Monday, June 28, 2010
Where Education is Going
When talking about education, one begins to wonder about the long term life expectancy of colleges costing $50-70K/year, especially when the middle class has no money to pay for it. My alma mater, Lafayette, costs a cool 55K/year and that doesn't even cover the living incidentals Larry's parents have to cover in sending their cherub to school while at the same time watching these astronomical tuition costs (including Lafayette's) continue to rise faster then the rate of inflation, a notion which mystifies me every time I see it. The same cost equation, in indirect fashion, also applies to pre college with property taxes going through the roof while the debt-ridden middle class inches toward fiscal insolvency.

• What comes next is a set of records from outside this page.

# Values estimated by a neural network (not calculations)

When the rhombohedral KSmS$_{2}$(10$\bar{1}$4)/cubic NaCl(100) heterojunction is calculated with ML-r²SCAN+rVV10 with HSE06 band edges (remark: 4f levels left out), the VBO (KSmS$_{2}$ − NaCl) is 2.42 eV.
When CuAu(101)/V-terminated V$_{3}$Si(001) (A15 type) is calculated with ML-r²SCAN+rVV10 (remark: this method failed a lab check), the work of separation is 3.36 J m-2.
We ran ML-r²SCAN+D4 on CaZnPt$_{2}$O$_{6}$ (Cmmm, no. 65) and found that its G-modulus is 63 GPa.
We ran ML-r²SCAN+rVV10 on C15H16N5O3 (P-1) and found that its estimated energy gap is 2.30 eV.
We ran ML-r²SCAN+rVV10 on CoAl(110) on ReO3(110) (rhenium trioxide structure) (remark: this method failed a lab check) and found that its work of separation is 1.57 J m-2.
When amorphous magnesium-germanium-sulfur (8 at.% Mg, 18 at.% Ge and 74 at.% S) is calculated with ML-r2SCAN meta-GGA (remark: a learned potential made the glass), the DC dielectric constant is 6.14.
When the (1 0 0) surface plane of GaRuO$_{4}$ (P2$_{1}$/c, no. 14) (from the bulk band edges) is calculated with ML-r2SCAN meta-GGA, the ionisation energy is 7.20 eV.
We ran ML-r2SCAN meta-GGA on amorphous SiO$_{2}$/HfO$_{2}$ with a mixed-oxide dipole layer (75% Sm, 25% Ce) (remark: a learned potential made the glass; this method failed a lab check; the HfO2 is largely crystalline) and found that its change in threshold voltage is -0.492 V.
We ran ML-r2SCAN meta-GGA on Mg6V3Cu3Mo2O24 (P-1) and found that its ΔH$_{f}$ is -2.23 eV/atom.
When a Si$_\text{P}$ center in YP$_{5}$ (P2$_{1}$/m, no. 11) is calculated with ML-r²SCAN with HSE06 band edges (remark: further charges may be stable), the charge-state transition level (0/-) referenced to the VBM is 0.20 eV.
When ordered Mg$_{0.5}$Cd$_{0.5}$Pd (P4/mmm, no. 123) is calculated with ML-DFT (PBEsol), the K$_{0}$ is 121 GPa.
When Na$_{6}$GaAs$_{3}$ (Imm2, no. 44) is calculated with ML-r2SCAN meta-GGA, the K$_{0}$ is 27.4 GPa.
We ran ML-r2SCAN meta-GGA on a-Si$_{15.5}$La$_{11.3}$Ti$_{8.5}$O$_{64.8}$ (remark: a learned potential made the glass) and found that its DC dielectric constant is 14.1.
We ran an ML model of a dielectric-dependent hybrid + spin-orbit coupling on the Ba$_{0.5}$Pb$_{0.5}$Hf$_{0.25}$Sn$_{0.75}$O$_{3}$–BaTi$_{0.25}$Ge$_{0.75}$O$_{3}$ heterointerface grown on NaSbO$_{3}$(001) (remark: this method failed a lab check) and found that its CBO (BaTi$_{0.25}$Ge$_{0.75}$O$_{3}$ − Ba$_{0.5}$Pb$_{0.5}$Hf$_{0.25}$Sn$_{0.75}$O$_{3}$) is -0.86 eV.
When Na$_{2}$PbSe$_{2}$S$_{6}$ (P$\bar{3}$, no. 147) is calculated with ML-r²SCAN+rVV10 (remark: without LO-TO splitting), the maximum zone-center phonon frequency (no LO-TO splitting) is 405 1/cm.
When 1L WSSe (Se side down) contacted by Sb(0001) is calculated with ML-r²SCAN+rVV10, the rigid work of separation is 0.25 J m-2.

ML-HSE06 + SOC predicts that In0.25Ga0.75As0.4375P0.5625/GaAs on In0.375Al0.625As(001) (remark: this method failed a lab check) has a VBO (In0.25Ga0.75As0.4375P0.5625 − GaAs) of -0.20 eV. ML-r²SCAN gives Mg2ZnS3 [Cc] a high-frequency dielectric constant ε_∞ of 4.26. ML-r²SCAN predicts that MgCd7Hg4S12 [P1] has a hole effective mass m_h* of 1.13 m0. ML-r2SCAN+rVV10 with HSE06 band edges predicts that Im-3m K(100) on P-1 HfZrO4(101) [baddeleyite (-101)] (remark: this method failed a lab check) has an n-type Schottky barrier of 0.52 eV.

Task: estimate the ML-r²SCAN with HSE06's shift result for amorphous Mo72Hf28 oxide (remark: a learned potential made the glass; this method failed a lab check).
Answer: predicted Tauc gap 4.03 eV

Q: What does ML-HSE06 on a learned potential's paths give for O vacancy hopping in InBiO₃ (Pna2₁, orthorhombic) (ion charge: -2, path: the easiest)?
A: The migration energy barrier is 0.51 eV.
{"formula": "hexagonal GaBa3N3", "sg": "P6_3/m", "xc": "ML-r²SCAN", "m_e* [mₑ]": 0.30}
{"formula": "orthorhombic Hg2Ti3Pt4(010) surface", "sg": "Cmmm", "xc": "ML-RPBE", "RPBE-calculated oxygen adsorption energy ΔE_O* [eV]": 2.28}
the Pm-3m VRh3(111)/Fd-3m MgCu2(111) interface was studied in ML-r²SCAN+rVV10, where its contact potential difference V_CPD equals 0.74 eV. Within ML-r²SCAN+rVV10, the Pm-3m LaB6(111)/C2/m NbSb2(10-1) interface is found to have a contact potential difference V_CPD of -1.00 eV. P42/mnm CoGa3(111) on P63/mmc Ru(0001) was studied in ML-r²SCAN+rVV10, where its contact potential difference V_CPD equals -0.55 eV. the Pnnm CuSe2(101)/Pnma Pt2Ge3(100) interface was studied in ML-r²SCAN+rVV10, where its contact potential difference V_CPD equals 0.54 eV. Within ML-r²SCAN+rVV10, the P63/mmc Be(0001)/P4/mbm Mo3B2(100) interface, coincidence cell 2 is found to have a contact potential difference V_CPD of 1.09 eV. Fm-3m Ag(111) on P63/mmc Pm(0001) was studied in ML-r²SCAN+rVV10, where its contact potential difference V_CPD equals 1.13 eV. Within ML-r²SCAN+rVV10, P6/mmm CoSn(10-10) on Cmcm TaB(010) is found to have a contact potential difference V_CPD of -0.08 eV. Within ML-r²SCAN+rVV10, the P213 RhSi(100)/Pm-3m Sr3SnO(110) interface, coincidence cell 2 is found to have a contact potential difference V_CPD of 2.57 eV.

| Compound | Symmetry | Functional | Birefringence Δn at 589 nm |
|---|---|---|---|
| Na5Mg5Br9Cl6 | Pnma | ML-r²SCAN shifted to the HSE06 gap | 0.0066 |
| orthorhombic MgRhTiO(PO$_{4}$)$_{2}$ | Pnma, no. 62 | ML-r²SCAN+U shifted to the HSE06 gap | 0.209 |
| tetragonal Ca$_{5}$TiGe$_{3}$O$_{13}$ | P$\bar{4}$m2, no. 115 | ML-r²SCAN shifted to the HSE06 gap | 0.0214 |
| trigonal strontium silver aluminum fluoride (SrAgAlF$_{6}$) | P$\bar{3}$1c, no. 163 | ML-r²SCAN shifted to the HSE06 gap | 0.0109 |
| CuAlH4 | I-4 | ML-r²SCAN shifted to the HSE06 gap+SOC | 0.052 |
| tetragonal Li$_{2}$BaGeS$_{4}$ | I$\bar{4}$2m, no. 121 | ML-r²SCAN+rVV10 shifted to the HSE06 gap | 0.0231 |
| tetragonal barium indium niobate | P4mm, no. 99 | ML-r²SCAN shifted to the HSE06 gap | 0.026 |
| monoclinic potassium sodium zinc chloride (KNaZnCl$_{4}$) | P2$_{1}$/m, no. 11 | ML-r²SCAN+rVV10 shifted to the HSE06 gap | 0.0195 |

Estimates, from a fitted model

# ML-estimated band gap [eV]; ML-estimated Debye temperature [K]; ML-estimated high-frequency relative permittivity; ML-estimated linear thermal expansion coefficient [10⁻⁶/K]
Na4OsRuO6 (No. 12) | 0.31, 388, 6.5, 18.2
Ba2ZnTeO6 | 3.66, 382, 3.90, 13.3
GeB2Se3F2 | 2.48, 205, 5.00, 15.5
CdMn2O4 (I41/amd) | 1.96, 426, 4.89, 7.7
Cu4Ta2S11 | 2.18, 240, 6.0, 13.1
Al0.03In0.97Sb | 0.26, 206, 15.0, 5.3
TbKZnSe3 | 2.47, 201, 5.3, 19.2
SnSe2S6 | 1.96, 189, 6.4, 19.7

According to ML-r2SCAN+rVV10, Ta₂CoS₆ (space group P1̄, No. 2) has a zero-point energy correction of 45 meV atom⁻¹.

# Output of a DFT surrogate for real and hypothetical materials (not simulated directly)

When MnGeMo4Se10 [P63/m, hexagonal] is calculated with ML-hybrid DFT (HSE06), the estimated Eg is 0.21 eV.
We ran ML-r2SCAN+rVV10 on C12H17N3O2 [P-1, triclinic] and found that its formation energy is -0.19 eV atom⁻¹.
We ran ML-r2SCAN+rVV10 on the (010) surface of Al3AsSe2S [Pmn21] (from the bulk band edges) and found that its IP is 6.29 eV.
We ran ML-DFT (r2SCAN) on amorphous SiO2/HfO2 with a dipole layer of B oxide (10.9×10¹⁴ cations/cm²) (remark: a learned potential made the glass; this method failed a lab check; the HfO2 is largely crystalline) and found that its Vth change is -0.140 V.
When monolayer MoSSe (Se side down) on Ca2N is calculated with ML-r2SCAN+rVV10 with HSE06 band edges (remark: this method failed a lab check), the barrier height ΦBn is 0.44 eV.
We ran ML-r2SCAN+rVV10 on the (001) surface of KReO4 [P21/c] and found that its IP is 7.96 eV.
We ran ML-r2SCAN on a learned potential's paths on vacancy-mediated oxygen self-diffusion in BaPbTi2O6 [P4mm, tetragonal] (ion charge: -2, path: the easiest) and found that its activation energy for migration is 0.60 eV.
When MgZrO3 [R-3, rhombohedral] is calculated with ML-r2SCAN, quasi-harmonic to first order, the average linear CTE at 300 K (r2SCAN) is 8.3 ppm/°C.
When the Ca7H12I2(10-10) surface [P-6, hexagonal] is calculated with ML-r2SCAN+rVV10, the IP is 5.37 eV.
We ran ML-DFT (r2SCAN) on BaAg6Se4 [I4/mmm, tetragonal] and found that its formation energy is -0.50 eV atom⁻¹.
We ran ML-HSE06 + SOC on ZnS0.6875Te0.3125/Zn0.6875Mg0.3125S on GaAs(001) (remark: this method failed a lab check) and found that its conduction band offset ΔEc (positive if lower in ZnS0.6875Te0.3125) is 0.16 eV.
We ran ML-r2SCAN+rVV10 on Fm-3m Al(100) on I4/mcm Ba3TiS5(001) (remark: this method failed a lab check) and found that its work of separation W_sep is 0.76 J m-2.
When yttrium replacing strontium in Sr(NO3)2 [Pa-3, cubic] is calculated with ML-r2SCAN with HSE06 band edges (remark: further charges may be stable), the charge-state transition level (0/−1) referenced to the VBM is 5.17 eV.
When Cs4Na2Be3Br12 [Cmc21, orthorhombic] is calculated with ML-hybrid DFT (HSE06), the estimated Eg is 5.67 eV.
When DyPt2Ge2 [P4/nmm, tetragonal] is calculated with ML-DFT (r2SCAN), the formation energy is -0.94 eV atom⁻¹.
We ran ML-DFT (r2SCAN) on amorphous Mn77Fe18Si5 (remark: a learned potential made the glass; the modulus is about 15% above a fully relaxed glass's) and found that its Young modulus is 109 GPa.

| Compound | Symmetry | Theory | Remark | Result |
|---|---|---|---|---|
| ZnGa$_2$GeAs$_4$ | P-42m, no. 111 | ML-r2SCAN | - | shear elastic modulus 45.7 GPa |
| AgCd2AlS4 | I-4 | ML-r2SCAN | - | E$_{form}$ -0.85 eV atom⁻¹ |
| Ga(010) on a Ca-terminated CaZrO$_3$(010) substrate | - | ML-r2SCAN+rVV10 with HSE06 band edges | - | electron barrier height 1.63 eV |
| Ra$_2$ZnWO$_6$ | Fm-3m, no. 225 | ML-r2SCAN | - | bulk modulus B$_0$ 137 GPa |
| amorphous AlZrTiO$_x$ (Al:Zr:Ti = 46:44:10) | - | ML-r2SCAN with HSE06's shift | a learned potential made the glass; this method failed a lab check | predicted Tauc gap 4.47 eV |
| SrTi$_{0.5}$Sn$_{0.5}$O$_3$–LaScO$_3$ heterointerface, pseudomorphic on Ba$_{0.5}$Pb$_{0.5}$Hf$_{0.25}$Sn$_{0.75}$O$_3$(001) | - | an ML model of a dielectric-dependent hybrid with spin–orbit coupling | this method failed a lab check | valence band step from LaScO$_3$ to SrSn$_{0.5}$Ti$_{0.5}$O$_3$ -0.16 eV |
| Co3 Er1 Ga2 | P6/mmm | ML-r2SCAN | - | ħω_p 3.00 eV |
| amorphous LaHfSiO$_x$ (La:Hf:Si = 47:34:19) | - | ML-r2SCAN+rVV10 | a learned potential made the glass | Young's modulus 94 GPa |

## VTaAl₂N₄ (No. 59), hydrogen interstitial (Hᵢ)
an ML model of the study of a defect (r²SCAN, against HSE06's band edges) results
remark: further charges may be stable
defect formation enthalpy at mid-gap EF under the growth conditions most favourable to the defect: 2.85 eV

## WIn₂O₆ (No. 150), antisite tungsten on the indium sublattice (WIn), Δμ at the growth limit of lowest defect ΔHf
ML-r²SCAN with HSE06 band edges results
remark: further charges may be stable
ΔHf (EF = E_VBM + Eg/2): -2.33 eV

## Mg2ZnBeTe4 (I-4), P on Te's site
an ML model of the study of a defect (r²SCAN+rVV10, against HSE06's band edges) results
remark: further charges may be stable
defect formation enthalpy at mid-gap EF under the growth conditions most favourable to the defect: 0.55 eV

## TaCr₃Ag₂S₈ (No. 9), tungsten incorporated on the tantalum sublattice (WTa), Δμ at the growth limit of lowest defect ΔHf
ML-r²SCAN with HSE06 band edges results
remark: further charges may be stable
ΔHf (EF = E_VBM + Eg/2): 0.66 eV

## lithium tantalate (No. 161), osmium incorporated on the tantalum sublattice (OsTa)
an ML model of the study of a defect (r²SCAN, against HSE06's band edges) results
remark: further charges may be stable
defect formation enthalpy at mid-gap EF under the growth conditions most favourable to the defect: 0.71 eV

## Ba₃Ga₂H₆P₆O₁₈ (No. 148), nickel incorporated on the hydrogen sublattice (NiH), Δμ at the growth limit of lowest defect ΔHf
ML-r²SCAN with HSE06 band edges results
remark: further charges may be stable
ΔHf (EF = E_VBM + Eg/2): 1.75 eV

## SrMg₂O₃ (No. 29), sodium incorporated on the magnesium sublattice (NaMg), Δμ at the growth limit of lowest defect ΔHf
ML-r²SCAN with HSE06 band edges results
remark: further charges may be stable
ΔHf (EF = E_VBM + Eg/2): -0.03 eV

## InB₃As₄ (No. 215), beryllium incorporated on the boron sublattice (BeB), Δμ at the growth limit of lowest defect ΔHf
ML-r²SCAN with HSE06 band edges results
remark: further charges may be stable
ΔHf (EF = E_VBM + Eg/2): -0.42 eV

## alarsite (aluminium arsenate), iridium incorporated on the aluminum sublattice (IrAl), Δμ at the growth limit of lowest defect ΔHf
ML-r²SCAN with HSE06 band edges results
remark: further charges may be stable
ΔHf (EF = E_VBM + Eg/2): 2.74 eV

## Zn₃GeSe₄ (No. 215), antisite selenium on the zinc sublattice (SeZn), Δμ at the growth limit of lowest defect ΔHf
ML-r²SCAN with HSE06 band edges results
remark: further charges may be stable
ΔHf (EF = E_VBM + Eg/2): 1.61 eV

## calcium thioaluminate (No. 70), aluminum self-interstitial (Alᵢ), Δμ at the growth limit of lowest defect ΔHf
ML-r²SCAN with HSE06 band edges results
remark: further charges may be stable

Economics 101, if there is no borrowing, there is no economy.
Enter the web and the approach one really creative guy has for teaching people in ways that makes learning fun (and free), an all too rare commodity in this day and age of canned education geared for the mediocre and uninspired.
From a tiny closet in Mountain View, Sal Khan is educating the globe for free.
His 1,516 videotaped mini-lectures — on topics ranging from simple addition to vector calculus and Napoleonic campaigns — are transforming the former hedge fund analyst into a YouTube sensation, reaping praise from even reluctant students across the world.
"I'm starting a virtual school for the world, teaching things the way I wanted to be taught," explains Khan, 33, the exuberant founder and sole faculty member of the nonprofit Khan Academy.
When the concept of a Khan's Academy is combined with OCW & UTube EDU, the word that comes to mind regarding the status quo of education vis a vis the net is disruptive, a term that promises to change the landscape of education in ways unimagined just a few years ago.